Delighted with their growing audiences, the nozem recently began to extend their activities into one of Amsterdam's chief tourist attractions—the legalized red-light district, occupying a network of ijth century streets around Dam Square. While police fumed impotently. the nozem ranged up and down, heckling tourists on the prowl, making fun of the prostitutes, sometimes even smashing the big bay windows in which the girls display themselves. To avoid trouble, tourists began to stay away from the district; prostitution and pimping revenues fell accordingly.
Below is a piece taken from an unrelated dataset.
Relaxed structures: MgCoO2

Biaxial strain was applied to MgCoO2 in the (100) plane. Positive strain is tensile. Indices refer to the conventional cell of the ordered crystal (Pmmm). On the cubic axes of the simpler crystal in which Mg and Co aren't told apart, (100) is of the type {110}. The atoms and the rest of the lattice relaxed, so that the only stress is the imposed one.

MgCoO2 (Pmmm), -2% biaxial strain in the (100) plane, spin-polarized, relaxed in LDA (GPAW):
{"group": "Pmmm", "cell": {"a": 2.9, "b": 2.91, "c": 4.073}, "sites": [["Co", "1a", 0, 0, 0], ["Mg", "1h", 0.5, 0.5, 0.5], ["O", "1c", 0, 0, 0.5], ["O", "1f", 0.5, 0.5, 0]]}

Fortnight ago the Amsterdam underworld, outraged by declining dividends, took matters into its own hands, dispatched a flying squad of 50 musclemen, who set upon a gang of nozem out on a heckling foray and administered professional beatings all around. The same evening Amsterdam's police commissioner got a telephone call from the city's leading racketeer. Willem ("Fat Steak'') Wagenaar. Said Fat Steak: "If you can't keep order in our district, we'll take over. Keep your police at home; we'll fix the nozem." Bubbling with official indignation, the commissioner flatly rejected Fat Steak's offer. But last week idle Amsterdamers out for a spot of nozem watching found remarkably little to look at. Those nozem who did appear in Dam Square spent their evenings in subdued conversation—and in the red-light district there was not a nozem to be seen.

*From the Hebrew nezem, a ring in a hog's nose, and, by extension, a handsome fellow lacking brains, morals or character.